In “Theories of Morals,” Dewey (1916/2009) expounds multiple obstructions to a moral education.  Defined: “All education which develops power to share effectively in social life is moral” (p. 611).  And to explain: “Moral education in [typical] school is practically hopeless when we set up the development of character as a supreme end, and at the same time treat the acquiring of knowledge…as having nothing to do with character” (p. 600).  Dewey argues for dimensional approaches to prominent dualisms in public education where otherwise categorical approaches were, and are still, taken toward 1) the inner and outer, 2) duty and interest, 3) intelligence and character, and 4) the social and moral.  There are no either/or, black/white, us/them with Dewey: He strives to unify the learner and society.

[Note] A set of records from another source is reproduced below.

Mn6Zn3AsRh2 (Pnma) by ML-r2SCAN meta-GGA => mean sound velocity vm 2.94 km s⁻¹
HfTiGa4GeO12 (P2_13) by ML-r2SCAN meta-GGA => mean sound velocity vm 4.08 km s⁻¹
Cu2Ge3O8 (C2/m) by ML-r²SCAN+U => mean sound velocity vm 4.03 km s⁻¹
CaGe3Br8 (R-3m) by ML-r²SCAN+rVV10 => mean sound velocity vm 1.71 km s⁻¹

Estimates from a network trained on simulations for possibly hypothetical materials (not calculations)

When interstitial H (H_i) in monoclinic Cu2HgGeSeS3 (Cm, no. 8) is calculated with ML-HSE06 (remark: further charges may be stable), the (+1/0) defect level above the top of the valence band is 0.93 eV.
We ran ML-r2SCAN+rVV10 on orthorhombic CsFrHBr3 (Cmcm, no. 63) and found that its estimated bandgap energy is 4.56 eV.
When hexagonal Zn2BeO3 (P63mc, no. 186) is calculated with ML-r2SCAN+U (remark: without LO-TO splitting), the maximum zone-center phonon frequency (no LO-TO splitting) is 760 cm⁻¹.
When TaNi3 (001) on a GaAs (110) substrate is calculated with ML-r2SCAN+rVV10 (remark: this method failed a lab check), the ideal work of separation is 2.44 J m-2.
We ran ML-r2SCAN on an AuPb2 contact to O-terminated diamond (100) and found that its interfacial energy σ is -1.42 J m-2.
When Ti2Bi3Pd5C4 (P-42m) is calculated with ML-r2SCAN, the estimated bandgap energy is 0.00 eV.
We ran ML-HSE06 on a Cl vacancy (VCl) in cubic Rb2PdCl6 (Fm-3m, no. 225) (remark: further charges may be stable) and found that its (0/-1) defect level above the top of the valence band is 2.62 eV.
We ran ML-r2SCAN with HSE06 band edges on Nb3Sb on AlGaN2(10-10) (remark: this method failed a lab check) and found that its barrier height ΦBn is 1.75 eV.
When tetragonal Sr4Bi2O (I4mm, no. 107) is calculated with ML-HSE06 with spin–orbit coupling, the mh is 0.310 m₀.
We ran ML-HSE06 with spin–orbit coupling on the AlAs0.5Sb0.5/In0.4375Al0.5625As interface grown on In0.3125Al0.6875As0.4375Sb0.5625(001) (remark: this method failed a lab check) and found that its valence band offset (AlAs0.5Sb0.5 relative to In0.4375Al0.5625As) is 0.15 eV.
When Si2CN4 (100) deposited on Ag2SeO4 (001) is calculated with ML-r2SCAN+rVV10 with HSE06 band edges, the valence band offset (Si2CN4 relative to Ag2SeO4) is -0.09 eV.
When a film of Mn2Au (001) on cubic CdS (100) is calculated with ML-r2SCAN+rVV10 with HSE06 band edges (remark: this method failed a lab check), the barrier height ΦBn is 0.51 eV.
When monoclinic FeScGaAlN4 (P21, no. 4) is calculated with ML-r2SCAN, the effective mass of electrons is 9.0 m₀.
We ran ML-r2SCAN+rVV10 on the Tl (0001)/Ti-terminated Ti2SnC (0001) (211 MAX type) interface (remark: this method failed a lab check) and found that its ideal work of separation is 2.46 J m-2.
When tetragonal Zn3Fe6Mo4W2N12 (I-4, no. 82) is calculated with ML-PBEsol, the G-modulus is 100 GPa.
When Bi2O2S (011) on a tetragonal PbTiO3 (100) substrate is calculated with ML-r2SCAN+rVV10 (remark: this method failed a lab check), the ideal work of separation is 0.99 J m-2.
We ran an ML model of a dielectric-dependent hybrid with spin–orbit coupling on the Ca0.5Pb0.5SnO3/KTa0.5Nb0.5O3 interface grown on PbZr0.75Sn0.25O3(001) (remark: this method failed a lab check) and found that its conduction band offset (KTa0.5Nb0.5O3 relative to Ca0.5Pb0.5SnO3) is -0.52 eV.
We ran ML-r2SCANh on SrZn2Ga2N4 (Cm) and found that its ε(0) is 16.3.
We ran ML-r2SCAN on MnPd3Bi2 (P4/mmm) and found that its plasma energy ħω_p is 4.90 eV.
When a CoGa3 contact to InGaP2 (001) is calculated with ML-r2SCAN, the interfacial energy σ is 0.73 J m-2.
We ran ML-r2SCAN on BeSr on amorphous Al2O3 with 4.5 O/nm² between them (remark: a learned potential made the glass; this method failed a lab check) and found that its effective workfunction Φ_eff is 3.12 eV.
We ran ML-r2SCAN+rVV10 with HSE06 band edges on a film of TiN (100) on CaZrO3 (100) (remark: this method failed a lab check) and found that its barrier height ΦBn is 1.07 eV.
When the (001) surface of Ba2Zn5Al3 (P-4m2) is calculated with an ML model of the study of adsorption in HSE06+D4 (starting from r2SCAN's structures), the H* adsorption energy ΔE_ads (hybrid DFT, HSE06+D4) is -0.33 eV.
When a-B0.67Al0.23Si0.1Ox is calculated with ML-r2SCAN+rVV10 (remark: a learned potential made the glass), the gravimetric density is 2.08 g cm⁻³.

crystal & theory & remark & result \\
\hline
Fm-3m NaF(100) on I-42d CuAlSe2(110) & ML-r²SCAN+rVV10 with HSE06 band edges & - & band offset VBM(NaF) − VBM(CuAlSe2) -4.62 eV \\
monoclinic BiScO3 (010) with a rhombohedral MgAl2Se4 (0001) overlayer & ML-r²SCAN+rVV10 with HSE06 band edges & - & band offset VBM(MgAl2Se4) − VBM(BiScO3) 1.49 eV \\
orthorhombic Ca2Ge (001) with a rhombohedral KErTe2 (10-14) overlayer & ML-r²SCAN+rVV10 with HSE06 band edges & 4f levels left out & band offset VBM(KErTe2) − VBM(Ca2Ge) -1.51 eV \\
trigonal Sm2O2Se (01-11) with a tetragonal KAlF4 (001) overlayer & ML-r²SCAN+rVV10 with HSE06 band edges & 4f levels left out & band offset VBM(KAlF4) − VBM(Sm2O2Se) -3.13 eV \\
rhombohedral YOF (0001) with a cubic K2SiF6 (111) overlayer & ML-r²SCAN+rVV10 with HSE06 band edges & - & band offset VBM(K2SiF6) − VBM(YOF) -2.80 eV \\
I-42d CuAlS2(101) on P42/mnm CoF2(100) & ML-r²SCAN+rVV10 with HSE06 band edges & - & band offset VBM(CuAlS2) − VBM(CoF2) 2.09 eV \\
rhombohedral InF3 (10-14) with an orthorhombic ThS2 (011) overlayer & ML-r²SCAN+rVV10 with HSE06 band edges & - & band offset VBM(ThS2) − VBM(InF3) 4.69 eV \\
tetragonal BaHBr (001) with a cubic NaI (110) overlayer & ML-r²SCAN+rVV10 with HSE06 band edges & - & band offset VBM(NaI) − VBM(BaHBr) -0.14 eV \\
orthorhombic GeSe (100) with a rhombohedral B6P (01-12) overlayer & ML-r²SCAN+rVV10 with HSE06 band edges & - & band offset VBM(B6P) − VBM(GeSe) -0.96 eV \\
cubic ScPtSb (110) with a hexagonal K3Sb (10-10) overlayer, fit 2 & ML-r²SCAN+rVV10 with HSE06 band edges & - & band offset VBM(K3Sb) − VBM(ScPtSb) -0.91 eV \\
rhombohedral Ga2O3 (0001) with a hexagonal InGaO3 (0001) overlayer & ML-r²SCAN+rVV10 with HSE06 band edges & - & band offset VBM(InGaO3) − VBM(Ga2O3) -0.55 eV \\
P-6m2 GaSe(0001) on Fm-3m LuN(100) & ML-r²SCAN+rVV10 with HSE06 band edges & - & band offset VBM(GaSe) − VBM(LuN) -1.26 eV \\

Dewey does this through a number of conditions.  First, education must 1) embody students’ interest, 2) have a definite result to obtain, 3) require “conscious deliberating…in uncertain situations” (p. 590), and 4) give rise to deliberate reflection (Dewey, 1916/2009).  “Interest in the occupation…keeps a pupil at his work in spite of…obstacles….What carries a person over these hard stretches is not loyalty to duty…but interest in his occupation” (p. 599).  Second, education must also maintain a connection between knowledge and activity, in this case, social activity, because this will develop moral interest and insight (Dewey, 1916/2009).  Third, education must have an active community life that involves “intercourse, communication, and cooperation” (p. 608).  Also, “the learning in school should be continuous with that out of school….[because] the absence of a social environment in connection with which learning is a need and a reward in the chief reason for the isolation of the school” (pp. 608-609).

One hundred years later, these conditions partly manifest in experiential education practices.  Specifically, but not exclusively,

Experiential learning occurs when carefully chosen experiences are supported by reflection, critical analysis and synthesis; experiences are structured to require the learner to take initiative, make decisions and be accountable for results; throughout the experiential learning process, the learner is actively engaged in posing questions, investigating, experimenting, being curious, solving problems, assuming responsibility, being creative, and constructing meaning; learners are engaged intellectually, emotionally, socially, soulfully and/or physically, this involvement produces a perception that the learning task is authentic; the results of the learning are personal and form the basis for future experience and learning; relationships are developed and nurtured: learner to self, learner to others and learner to the world at large.  (Association for Experiential Education, 2016)

If we truly want to see an evolution in public school, we can start by applying the Dewey’s conditions and the principles of experiential education.

References

Association for Experiential Education.  (2016).  What is experiential education?  Retrieved from http://www.aee.org/what-is-ee

Dewey, J.  (2009).  Theories of morals.  In Deomcracy and education: An introduction to the philosophy of education (pp. 587-611).  Waiheke Island: Floating Press.  Retrieved from http://libproxy.plymouth.edu/login?url=http://search.ebscohost.com/login.aspx?direct=true&db=e000xna&AN=313752&site=ehost-live&ebv=EB&ppid=pp_Cover (Original work published 1916)

Fromm, E.  (1960).  Foreword.  In A. S. Neill, Summerhill: A radical approach to child rearing (pp. ix-xvi).  New York: Hart.

Pratt, C.  (2014).  I learn from children: An adventure in progressive education.  New York: Grove Press.  (Original work published 1948)

Prouty, D.  (2007).  Introduction to adventure education.  In D. Prouty, J. Panicucci, & R. Collinson, Adventure education: Theory and application (pp. 3-17).  Champaign, IL: Human Kinetics.